WKU student takes home the “gold” as Buckman Award winner at Summit of the South

By Stephanie Smith, Building Kentucky

A humble, yet passionate energy surrounds Nessa Unseld, a 20-year-old Western Kentucky University student, as she describes her new business. Unseld founded Coleus Academy, a non-profit e-learning platform that focuses on practical knowledge and life skill education.

Unseld received the inaugural Buckman Prize recently at the Summit of the South Conference hosted at the WKU Innovation Campus. Named for Dr. Bill Buckman a former physics professor and entrepreneur at WKU’s Innovation Campus, the Buckman Prize is awarded to outstanding student entrepreneurs at WKU who exemplify an entrepreneurial spirt and a commitment to making a positive impact.

“We created the award to give students with ideas and big dreams the ability to accomplish their goals,” Buckman said. “Nessa is so deserving, and her platform will help many others learn the practical skills they need for success.”


She got the idea for the Coleus Academy because she wanted to share life skills with fellow young adults, 18 – 24 years old such as career readiness, health and wellness, financial literacy, housing and home ownership along with topics such as diversity and inclusion, education and more.
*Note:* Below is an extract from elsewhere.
Values estimated by a neural network

When Al2La4As (C2/m) is calculated with ML-r2SCAN meta-GGA, the Drude plasma frequency is 2.09 eV. When SnZr4Sb (I4mm) is calculated with ML-r2SCAN meta-GGA, the Drude plasma frequency is 3.15 eV. We ran ML-r2SCAN meta-GGA on Ag4Ni7MnSr10 (Pm) and found that its Drude plasma frequency is 2.05 eV. When PdTeBr (P42/mmc) is calculated with ML-r²SCAN+rVV10, from the Fermi surface, the mean free-carrier plasma frequency ωpl is 4.39 eV. We ran ML-r2SCAN meta-GGA on BaEuLaCu4O8 (Amm2) and found that its Drude plasma frequency is 1.49 eV. We ran ML-r2SCAN meta-GGA on V2ZrAs3 (Pmc21) and found that its Drude plasma frequency is 1.04 eV. We ran ML-r2SCAN meta-GGA on InNbY4 (F-43m) and found that its Drude plasma frequency is 1.10 eV. We ran ML-r2SCAN meta-GGA on Co3Al5Sc10LaGe2 (P42/mmc) and found that its Drude plasma frequency is 1.72 eV. We ran ML-r2SCAN meta-GGA on AgTc2MnLi2N2 (I4mm) and found that its Drude plasma frequency is 3.56 eV. When CaCu3Al4 (P4/mmm) is calculated with ML-r2SCAN meta-GGA, the Drude plasma frequency is 6.47 eV. We ran ML-r2SCAN meta-GGA on CaYS2 (Amm2) and found that its Drude plasma frequency is 2.89 eV. When Ca4TiGa14Co3Pt2 (R3m) is calculated with ML-r2SCAN meta-GGA, the Drude plasma frequency is 2.20 eV. When Ga2Zn5Au (P-31c) is calculated with ML-r2SCAN meta-GGA, the Drude plasma frequency is 7.34 eV. We ran ML-r2SCAN meta-GGA on Ca2MnCr3S8 (R-3m) and found that its Drude plasma frequency is 1.08 eV. When TlHgBa3 (Cmcm) is calculated with ML-r2SCAN meta-GGA, the Drude plasma frequency is 2.51 eV. When V2Nb2C3 (C2/m) is calculated with ML-r2SCAN meta-GGA, the Drude plasma frequency is 4.14 eV. When LaAg2Pd4Au6 (Ibca) is calculated with ML-r2SCAN meta-GGA, the Drude plasma frequency is 4.07 eV. When Pd4Cu2Ga17Mg2Ca7 (P4/m) is calculated with ML-r2SCAN meta-GGA, the Drude plasma frequency is 3.56 eV. We ran ML-r2SCAN meta-GGA on Au7Pd5 (R3m) and found that its Drude plasma frequency is 5.74 eV. When SnNi2Co15 (P4/nmm) is calculated with ML-r2SCAN meta-GGA, the Drude plasma frequency is 5.13 eV. We ran ML-r2SCAN meta-GGA on AuAgSr5 (P21/m) and found that its Drude plasma frequency is 2.07 eV. When ZrGa4Ir (P-3m1) is calculated with ML-r2SCAN meta-GGA, the Drude plasma frequency is 4.47 eV. We ran ML-r2SCAN meta-GGA on Pb3FeV6Nb (I4/mcm) and found that its Drude plasma frequency is 1.82 eV. When Cu2Mo (I41/amd) is calculated with ML-r2SCAN meta-GGA, the Drude plasma frequency is 4.86 eV. We ran ML-r2SCAN meta-GGA on La21B28MoPdRh20 (P1) and found that its Drude plasma frequency is 1.53 eV. When Ba47Zr3AlPt2 (Pmm2) is calculated with ML-r2SCAN meta-GGA, the Drude plasma frequency is 0.97 eV. When Zr6Rh2N (P21/c) is calculated with ML-r2SCAN meta-GGA, the Drude plasma frequency is 1.91 eV. We ran ML-r2SCAN meta-GGA on In12Cd10Mg5Sr6 (Fmmm) and found that its Drude plasma frequency is 3.70 eV. When VFeGeRu (Pmmm) is calculated with ML-r2SCAN meta-GGA, the Drude plasma frequency is 3.33 eV. We ran ML-r2SCAN meta-GGA on SiNi5Pt6 (Immm) and found that its Drude plasma frequency is 4.54 eV. We ran ML-r2SCAN meta-GGA on HfY5N5 (C2/m) and found that its Drude plasma frequency is 3.53 eV. When Al3Mn2Si (Fd-3m) is calculated with ML-r2SCAN meta-GGA, the Drude plasma frequency is 1.61 eV.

In her early research, she discovered various websites and other resources that proved cumbersome, difficult to navigate and were not accessible to all.”

Unseld said that this new venture is a way for her to help her peers learn how to function in the real world — and even learn how to “adult.”
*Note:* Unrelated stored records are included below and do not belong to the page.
ML-r²SCAN+rVV10 with HSE06 band edges gives the K vacancy in K2Re3S6 (potassium rhenium sulfide) in C2/c (remark: further charges may be stable) a transition level above valence band (0/-1) of 0.17 eV.
ML-HSE06 gives a Li dopant on a Mg site in Mg3 Se2 Te1 in Cc (remark: further charges may be stable) a transition level above valence band (0/-1) of 0.78 eV.
ML-HSE06 predicts that interstitial F in BaTa2F12 (barium tantalum fluoride) in P-1 (remark: further charges may be stable) has a transition level above valence band (0/-1) of 2.67 eV.
ML-r²SCAN with HSE06 band edges gives a Li dopant on a Zn site in HgZn2S3 (mercury zinc sulfide) in Fdd2 (remark: further charges may be stable) a transition level above valence band (0/-1) of 0.10 eV.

Learned estimates of DFT results for real and hypothetical materials (not simulated directly)

formula  space group  theory  r2SCAN band gap without spin-orbit coupling [eV]
PtSeS  C2/m  ML-DFT-r2SCAN  0.83
Li₆NCl₃  P2₁/c  ML-DFT-r2SCAN  3.00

Task: estimate the ML-r2SCAN+rVV10 result for Ba2GeO2Te2 (#11).
Answer: electron effective mass 0.49 m_e

Q: What does ML-r2SCAN give for Cu2ZnTiSe2S2 (#14)?
A: The electronic part of the relative permittivity (ε_el) is 8.4.

Task: estimate the ML-r2SCAN+rVV10 with HSE06 band edges result for Be on Te's site in MgBe9HgTe11 (P3) (in the growth that favours it most) (remark: further charges may be stable).
Answer: E_form (E_F at midgap) 3.65 eV

Task: estimate the ML-r2SCAN with HSE06 band edges result for the Sr–Ga2AsSb (110) interface (remark: this method failed a lab check).
Answer: E_c − E_F at the interface 0.11 eV

Q: What does ML-r2SCAN+rVV10 give for Tl (0001) bonded to LaScO3 (010) (orthorhombic perovskite structure) (remark: this method failed a lab check)?
A: The interfacial cleavage energy is 1.03 J/m^2.

Q: What does ML-r2SCAN give for the HfW2–α-Ga2O3 (0001) interface?
A: The interface energy is -3.21 J/m^2.

Q: What does ML-r2SCAN with HSE06 band edges give for N at the O position (NO) in Li2PdO2 (#71) (in the growth regime where the defect forms most readily) (remark: further charges may be stable)?
A: The E_form (E_F at midgap) is 2.90 eV.

Task: estimate the ML-r2SCAN result for Ba4Bi11O20F (#36).
Answer: electron effective mass 1.09 m_e

Q: What does ML-r2SCAN+rVV10 give for MgHfO2 (#194) (temperature: 300)?
A: The isotope-pure κ_ph at T = 300 K, averaged over directions (BTE, r2SCAN) is 36 W m⁻¹ K⁻¹.

Q: What does ML-r2SCAN+rVV10 with HSE06 band edges give for ZrC (100)/ML GaSe (remark: this method failed a lab check)?
A: The E_c − E_F at the interface is 0.51 eV.

Q: What does ML-r2SCAN+U and HSE06 give for Na4Au2O5 (#2)?
A: The static dielectric constant ε_0 is 7.8.

Q: What does an ML model of a learned potential give for amorphous Ga10Ge19Si6Se12S53 (at.%)?
A: The specific mass is 2.92 g/cm^3.

Q: What does ML-r2SCAN give for the Al–V exchange defect in Al8V5Cr3Cu (#146) (charge: 0)?
A: The formation energy of a close antisite pair is 0.00 eV.

Q: What does ML-r2SCAN+rVV10 give for amorphous Si0.4Al0.33Zr0.27O1.55N0.19 (remark: a learned potential made the glass)?
A: The energy of formation is -2.97 eV atom⁻¹.

Task: estimate the ML-r2SCAN with hybrid band edges result for InSb with a Hf2Ta2O9 overlayer (remark: a learned potential made the glass; this method failed a lab check).
Answer: conduction band offset (insulator minus the semiconductor) 2.73 eV

Task: estimate the ML-r2SCAN+rVV10 result for Ca2SbCl (#166).
Answer: electron effective mass 0.44 m_e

Unseld, a behavioral digital experience major, says, “Coleus Academy is my way of putting ‘real world’ information that people my age can use for ‘adulting,’” Unseld, a behavioral digital experience major, said. “I am learning myself as I go; my initial lack of knowledge was one of the factors that precipitated this endeavor.”

In her abstract, Unseld, a distinguished scholar in WKU’s Mahurin Honors College and graduate of The Gatton Academy, describes a platform that addresses the deficits left by the de-emphasis of practical skill-centric education in American curriculums.

“There is a gap between the degree of knowledge necessary to engage with adult life and the extent of knowledge possessed by emerging adults.” Unseld said.

Her capstone project, Coleus targets the skills essential to adult competency and effective citizenry and is “an encyclopedia of adulthood,” she adds.

With graduation coming in May for Unseld, she says she plans to continue to grow Coleus from its current soft launch phase, with the site housing some 40 articles to a consumer facing full launch with more than 200 of these helpful resources.